LENS 03

Dependency Telescope

"What's upstream and downstream?"

Full Dependency Graph — VLM-Primary Hybrid Navigation

VLM-Primary Hybrid Navigation System
▲ UPSTREAM: Gemma 4 E2B model — Google-controlled, hosted on HuggingFace. No contractual SLA. Model retirement or architecture change breaks inference at 18ms/frame.
▲ llama-server (llama.cpp) — The inference server wrapping Gemma 4. Critical blocker: cannot expose intermediate multimodal embeddings. This single architectural gap blocks Phase 2d entirely.
▲ GGUF quantization format — llama.cpp's native format. Gemma 4 E2B is loaded as GGUF. If Gemma 5 ships in a new format llama.cpp doesn't support, the 54 Hz inference pipeline stalls until a new build is cut.
▲ Panda Jetson VRAM (8 GB) — Hard ceiling. VLM takes ~2.8 GB. SigLIP 2 workaround for embeddings costs +800 MB. Any model upgrade that pushes past 8 GB forces a hardware decision.
▲ UPSTREAM: Household WiFi 2.4/5 GHz — Uncontrolled shared medium. Pi 5 ↔ Panda latency baseline is ~8ms, but household contention can spike to 100ms+ (verified: Lens 04 WiFi cliff edge). At 100ms, the 54 Hz VLM pipeline is throttled to 10 Hz. No redundancy path — this is a single-point-of-failure with no engineering mitigation available short of Ethernet.
▲ Pi 5 → Panda TCP/IP stack — Camera frames travel as base64 JPEG over HTTP POST. Frame size ~30–80 KB. At 54 Hz this is ~16–43 Mbps sustained.
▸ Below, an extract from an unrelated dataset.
Calculated properties

According to r2SCAN with spin-orbit coupling, orthorhombic CuZnTeI (Pmm2) has a valence-band-edge spin splitting calculated with r²SCAN of 8 meV, an αR (VBM, r2SCAN) of 0.23 eV Å, a single-axis spin fraction at the valence band edge in r²SCAN of 75 %, a r2SCAN spin splitting at the conduction band minimum of 7 meV and a CBM Rashba splitting parameter calculated with r²SCAN of 0.44 eV Å.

Household WiFi rarely sustains this under load.
▲ JPEG compression quality setting — A single config value. Too high: frames too large, WiFi saturates. Too low: VLM hallucinates from compression artifacts. No automated adaptation logic exists yet.
▼ MITIGATION AVAILABLE: Hailo-8 AI HAT+ on Pi 5 (currently idle) — 26 TOPS local NPU already on the robot. Runs YOLOv8n at ~430 FPS with zero WiFi traffic. Activating it as an L1 safety layer converts the WiFi cascade from "degrades → all three Phase 2 downstream phases degrade simultaneously" to "degrades → semantic features degrade, safety stays local." The dependency on WiFi for obstacle-avoidance stops being safety-critical. See Lens 13 for the opportunity framing.
▲ UPSTREAM: Phase 1 SLAM (slam_toolbox) — Prerequisite for Phases 2c, 2d, 2e. Three downstream phases are gated on one upstream deployment. SLAM health degrades silently: MessageFilter queue drops (~13% of scans) are normal, but a Zenoh session crash or IMU dropout stops localization without alerting the nav layer.
▲ rf2o lidar odometry — Provides the primary odometry signal feeding slam_toolbox. A dead RPLIDAR C1 (baud 460800, CCW angles) kills both rf2o and SLAM simultaneously. No backup odometry path.
▲ Pico RP2040 IMU bridge — MPU-6050 via USB serial at 100 Hz. Known failure mode: drops to REPL silently. When IMU goes down, slam_toolbox loses heading — localization degrades, Tier 4 kinematic correction stops. The only detection method is manual health polling.
▲ zenoh_ros2_sdk (rmw_zenoh_cpp) — Built from source (pinned afcd981). Wire-protocol version mismatch between apt (0.2.9) and source (1.7.1) was discovered in session 89. Currently not deployed on Pi 5. The SLAM+Zenoh bridge is implemented but undeployed.
▲ UPSTREAM: SigLIP 2 ViT-SO400M (workaround for Phase 2d) — 800 MB VRAM on Panda. Not yet deployed. Required because llama-server blocks direct embedding access. A dependency created by another dependency's limitation — a second-order upstream.
▲ UPSTREAM: DINOv2 / AnyLoc (Phase 2e) — Requires GPU. Either competes with VLM on Panda (risky) or runs on Titan (plenty of headroom). Phase 2e is the furthest downstream in the SLAM chain, with the most upstream dependencies stacked.
▼ DOWNSTREAM CONSUMERS (what VLM nav enables)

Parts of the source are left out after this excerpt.